• **ACTION ITEM**: Once you have read the data below, please repeat all of it exactly.

[Stored items from a collection]
{"formula": "SnSSe", "sg": "P21/m", "xc": "PBE+D3", "calculated minimum direct band gap [eV]": 0.885}
{"formula": "SrMg2FeH8", "sg": "P-3m1", "case": "(10-10) surface, 3.9 Å film", "xc": "DFT-PBE", "remark": "doubtful", "calculated minimum direct band gap [eV]": 1.806}
{"formula": "ordered Ge0.5Si0.5O2(110) surface", "sg": "I41md, #109", "case": "6.5 Å film", "xc": "hybrid DFT (HSE06)", "calculated minimum direct band gap [eV]": 4.854}
{"formula": "wurtzite zinc monoselenide(10-10) surface", "sg": "P63mc, #186", "case": "13.8 Å film", "xc": "DFT-PBEsol", "calculated minimum direct band gap [eV]": 1.593, "measured": "bulk ZnSe (wurtzite, P63mc): band gap = 2.8 eV (300 K, direct)"}
{"formula": "HfSn2S5Se", "sg": "Cm", "case": "sheet, 2 layers", "xc": "HSE06@PBE", "calculated minimum direct band gap [eV]": 2.010}
{"formula": "paraguanajuatite (dibismuth triselenide)", "case": "two-dimensional (2D) nanosheet, 1 layer", "xc": "RPBE", "calculated minimum direct band gap [eV]": 1.334, "measured": "Bi2Se3 (tetradymite-type, 6 quintuple layers, R-3m): optical gap = 0.5 eV (few layers, film, 6 layers, optical absorption)"}
{"formula": "CdHgZn3S5", "sg": "R3m", "xc": "hybrid DFT (HSE06)", "calculated minimum direct band gap [eV]": 1.851}
{"formula": "Na2ClF", "sg": "P4/mmm, #123", "xc": "hybrid DFT (HSE06)", "calculated minimum direct band gap [eV]": 6.837}
{"formula": "CdInAlO4", "sg": "R3m, #160", "xc": "PBE+D3", "calculated minimum direct band gap [eV]": 1.141}
{"formula": "MgSn5O6", "sg": "Pm, #6", "xc": "revTPSS", "calculated minimum direct band gap [eV]": 1.843}
{"formula": "cubic indium mononitride(110) surface", "case": "10.6 Å film", "xc": "r2SCAN+D3(BJ)", "calculated minimum direct band gap [eV]": 0.628, "measured": "bulk InN (zincblende, F-43m): band gap = 0.61 eV (direct)"}
{"formula": "rutile-type silicon(IV) oxide(110) surface", "case": "6.0 Å film", "xc": "hybrid DFT (HSE06)", "calculated minimum direct band gap [eV]": 5.813, "measured": "bulk SiO2 (P42/mnm): optical gap = 8.75 eV (single crystal, 290 K, optical absorption threshold)"}
{"formula": "SiSn", "sg": "F-43m", "case": "(110) surface, 8.6 Å film, hydrogen-capped", "xc": "HSE06@PBE", "calculated minimum direct band gap [eV]": 1.833}
{"formula": "ordered Cs0.5Rb0.5H", "sg": "R-3m, #166", "xc": "HSE06@PBE", "calculated minimum direct band gap [eV]": 3.483}
{"formula": "w-aluminium nitride(10-10) surface", "case": "5.4 Å film", "xc": "DFT (LDA)", "calculated minimum direct band gap [eV]": 2.757, "measured": "bulk AlN (wurtzite, P63mc): band gap = 6.0 eV (300 K)"}
{"formula": "As2Se3", "sg": "P21/c", "xc": "HSE06@PBE", "calculated minimum direct band gap [eV]": 1.819, "measured": "As2Se3 (phase not stated): smallest direct gap = 2.0 eV (single crystal, 300 K, optical absorption)"}
{"formula": "AlVO4", "sg": "I-4m2", "xc": "SCAN", "calculated minimum direct band gap [eV]": 0.957}
{"formula": "ordered Cd0.5Zn0.5S0.5Se0.5", "sg": "P3m1, #156", "xc": "HSE06@PBE", "calculated minimum direct band gap [eV]": 1.571, "measured": "Cd0.5Zn0.5S0.5Se0.5 (wurtzite, P63mc): band gap = 2.43 eV (film, 300 K, optical transmission)"}
{"formula": "Ga2TeSe", "sg": "P-3m1", "xc": "hybrid DFT (HSE06)", "calculated minimum direct band gap [eV]": 1.146, "measured": "GaTe0.5Se0.5 (alloy, monoclinic, C2/m): band gap = 1.8 eV (nanostructure, photoluminescence)"}
{"formula": "alpha-cristobalite-like carbon dioxide(100) surface", "sg": "P41212, #92", "case": "4.0 Å film", "xc": "PBE0@PBE", "calculated minimum direct band gap [eV]": 7.514}
{"formula": "β-trigermanium tetranitride", "xc": "HSE06@PBE", "calculated minimum direct band gap [eV]": 3.282}
{"formula": "Bi4SSe5", "sg": "Pm", "case": "sheet, 1 layer", "xc": "HSE06@PBE", "calculated minimum direct band gap [eV]": 1.819}
{"formula": "InBi (indium monobismuthide)", "case": "(110) thin film, about 10 Å thick, with As for the outermost Bi", "xc": "hybrid DFT (HSE06)", "calculated minimum direct band gap [eV]": 0.406}
{"formula": "ordered HgS0.5Se0.5(11-20) surface", "sg": "P3m1, #156", "case": "6.5 Å film", "xc": "DFT-PBE", "calculated minimum direct band gap [eV]": 1.205}
{"formula": "SnHgSe2", "sg": "Cm, #8", "case": "two-dimensional (2D) nanosheet, 1 layer", "xc": "PBE+D3(BJ)", "calculated minimum direct band gap [eV]": 1.392}
{"formula": "CdCl2-type cadmium dibromide", "xc": "DFT (LDA)", "calculated minimum direct band gap [eV]": 2.789, "measured": "band gap = 4.5 eV"}
{"formula": "TaVO5(010) surface", "sg": "P21/m, #11", "case": "5.6 Å film", "xc": "DFT (r2SCAN)", "calculated minimum direct band gap [eV]": 2.528}
{"formula": "InAlZnO4(11-20) surface", "sg": "R3m, #160", "case": "6.6 Å film", "xc": "DFT-PBE", "calculated minimum direct band gap [eV]": 1.804}
{"formula": "zircon-type BNbO4(110) surface", "case": "4.4 Å film", "xc": "PBE0@PBE", "calculated minimum direct band gap [eV]": 5.243}
{"formula": "ordered Sn0.5Ge0.5O2(100) surface", "sg": "P-421m, #113", "case": "9.3 Å film", "xc": "PBE+D3(BJ)", "calculated minimum direct band gap [eV]": 1.490}
{"formula": "ordered GaSe0.5S0.5", "sg": "P63mc, #186", "case": "two-dimensional (2D) nanosheet, 4 layers", "xc": "HSE06@PBE", "calculated minimum direct band gap [eV]": 2.092}
{"formula": "ordered Zr0.5Ti0.5O2(100) surface", "sg": "C2/m, #12", "case": "18.2 Å film", "xc": "DFT (LDA)", "calculated minimum direct band gap [eV]": 3.063, "measured": "bulk Zr0.5Ti0.5O2 (alloy, Pbcn): band gap = 3.65 eV (diffuse reflectance at room temperature)"}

• **SOLUTION FOR THIS TASK**:
{"formula": "SnSSe", "sg": "P21/m", "xc": "PBE+D3", "calculated minimum direct band gap [eV]": 0.885}
{"formula": "SrMg2FeH8", "sg": "P-3m1", "case": "(10-10) surface, 3.9 Å film", "xc": "DFT-PBE", "remark": "doubtful", "calculated minimum direct band gap [eV]": 1.806}
{"formula": "ordered Ge0.5Si0.5O2(110) surface", "sg": "I41md, #109", "case": "6.5 Å film", "xc": "hybrid DFT (HSE06)", "calculated minimum direct band gap [eV]": 4.854}
{"formula": "wurtzite zinc monoselenide(10-10) surface", "sg": "P63mc, #186", "case": "13.8 Å film", "xc": "DFT-PBEsol", "calculated minimum direct band gap [eV]": 1.593, "measured": "bulk ZnSe (wurtzite, P63mc): band gap = 2.8 eV (300 K, direct)"}
{"formula": "HfSn2S5Se", "sg": "Cm", "case": "sheet, 2 layers", "xc": "HSE06@PBE", "calculated minimum direct band gap [eV]": 2.010}
{"formula": "paraguanajuatite (dibismuth triselenide)", "case": "two-dimensional (2D) nanosheet, 1 layer", "xc": "RPBE", "calculated minimum direct band gap [eV]": 1.334, "measured": "Bi2Se3 (tetradymite-type, 6 quintuple layers, R-3m): optical gap = 0.5 eV (few layers, film, 6 layers, optical absorption)"}
{"formula": "CdHgZn3S5", "sg": "R3m", "xc": "hybrid DFT (HSE06)", "calculated minimum direct band gap [eV]": 1.851}
{"formula": "Na2ClF", "sg": "P4/mmm, #123", "xc": "hybrid DFT (HSE06)", "calculated minimum direct band gap [eV]": 6.837}
{"formula": "CdInAlO4", "sg": "R3m, #160", "xc": "PBE+D3", "calculated minimum direct band gap [eV]": 1.141}
{"formula": "MgSn5O6", "sg": "Pm, #6", "xc": "revTPSS", "calculated minimum direct band gap [eV]": 1.843}
{"formula": "cubic indium mononitride(110) surface", "case": "10.6 Å film", "xc": "r2SCAN+D3(BJ)", "calculated minimum direct band gap [eV]": 0.628, "measured": "bulk InN (zincblende, F-43m): band gap = 0.61 eV (direct)"}
{"formula": "rutile-type silicon(IV) oxide(110) surface", "case": "6.0 Å film", "xc": "hybrid DFT (HSE06)", "calculated minimum direct band gap [eV]": 5.813, "measured": "bulk SiO2 (P42/mnm): optical gap = 8.75 eV (single crystal, 290 K, optical absorption threshold)"}
{"formula": "SiSn", "sg": "F-43m", "case": "(110) surface, 8.6 Å film, hydrogen-capped", "xc": "HSE06@PBE", "calculated minimum direct band gap [eV]": 1.833}
{"formula": "ordered Cs0.5Rb0.5H", "sg": "R-3m, #166", "xc": "HSE06@PBE", "calculated minimum direct band gap [eV]": 3.483}
{"formula": "w-aluminium nitride(10-10) surface", "case": "5.4 Å film", "xc": "DFT (LDA)", "calculated minimum direct band gap [eV]": 2.757, "measured": "bulk AlN (wurtzite, P63mc): band gap = 6.0 eV (300 K)"}
{"formula": "As2Se3", "sg": "P21/c", "xc": "HSE06@PBE", "calculated minimum direct band gap [eV]": 1.819, "measured": "As2Se3 (phase not stated): smallest direct gap = 2.0 eV (single crystal, 300 K, optical absorption)"}
{"formula": "AlVO4", "sg": "I-4m2", "xc": "SCAN", "calculated minimum direct band gap [eV]": 0.957}
{"formula": "ordered Cd0.5Zn0.5S0.5Se0.5", "sg": "P3m1, #156", "xc": "HSE06@PBE", "calculated minimum direct band gap [eV]": 1.571, "measured": "Cd0.5Zn0.5S0.5Se0.5 (wurtzite, P63mc): band gap = 2.43 eV (film, 300 K, optical transmission)"}
{"formula": "Ga2TeSe", "sg": "P-3m1", "xc": "hybrid DFT (HSE06)", "calculated minimum direct band gap [eV]": 1.146, "measured": "GaTe0.5Se0.5 (alloy, monoclinic, C2/m): band gap = 1.8 eV (nanostructure, photoluminescence)"}
{"formula": "alpha-cristobalite-like carbon dioxide(100) surface", "sg": "P41212, #92", "case": "4.0 Å film", "xc": "PBE0@PBE", "calculated minimum direct band gap [eV]": 7.514}
{"formula": "β-trigermanium tetranitride", "xc": "HSE06@PBE", "calculated minimum direct band gap [eV]": 3.282}
{"formula": "Bi4SSe5", "sg": "Pm", "case": "sheet, 1 layer", "xc": "HSE06@PBE", "calculated minimum direct band gap [eV]": 1.819}
{"formula": "InBi (indium monobismuthide)", "case": "(110) thin film, about 10 Å thick, with As for the outermost Bi", "xc": "hybrid DFT (HSE06)", "calculated minimum direct band gap [eV]": 0.406}
{"formula": "ordered HgS0.5Se0.5(11-20) surface", "sg": "P3m1, #156", "case": "6.5 Å film", "xc": "DFT-PBE", "calculated minimum direct band gap [eV]": 1.205}
{"formula": "SnHgSe2", "sg": "Cm, #8", "case": "two-dimensional (2D) nanosheet, 1 layer", "xc": "PBE+D3(BJ)", "calculated minimum direct band gap [eV]": 1.392}
{"formula": "CdCl2-type cadmium dibromide", "xc": "DFT (LDA)", "calculated minimum direct band gap [eV]": 2.789, "measured": "band gap = 4.5 eV"}
{"formula": "TaVO5(010) surface", "sg": "P21/m, #11", "case": "5.6 Å film", "xc": "DFT (r2SCAN)", "calculated minimum direct band gap [eV]": 2.528}
{"formula": "InAlZnO4(11-20) surface", "sg": "R3m, #160", "case": "6.6 Å film", "xc": "DFT-PBE", "calculated minimum direct band gap [eV]": 1.804}
{"formula": "zircon-type BNbO4(110) surface", "case": "4.4 Å film", "xc": "PBE0@PBE", "calculated minimum direct band gap [eV]": 5.243}
{"formula": "ordered Sn0.5Ge0.5O2(100) surface", "sg": "P-421m, #113", "case": "9.3 Å film", "xc": "PBE+D3(BJ)", "calculated minimum direct band gap [eV]": 1.490}
{"formula": "ordered GaSe0.5S0.5", "sg": "P63mc, #186", "case": "two-dimensional (2D) nanosheet, 4 layers", "xc": "HSE06@PBE", "calculated minimum direct band gap [eV]": 2.092}
{"formula": "ordered Zr0.5Ti0.5O2(100) surface", "sg": "C2/m, #12", "case": "18.2 Å film", "xc": "DFT (LDA)", "calculated minimum direct band gap [eV]": 3.063, "measured": "bulk Zr0.5Ti0.5O2 (alloy, Pbcn): band gap = 3.65 eV (diffuse reflectance at room temperature)"}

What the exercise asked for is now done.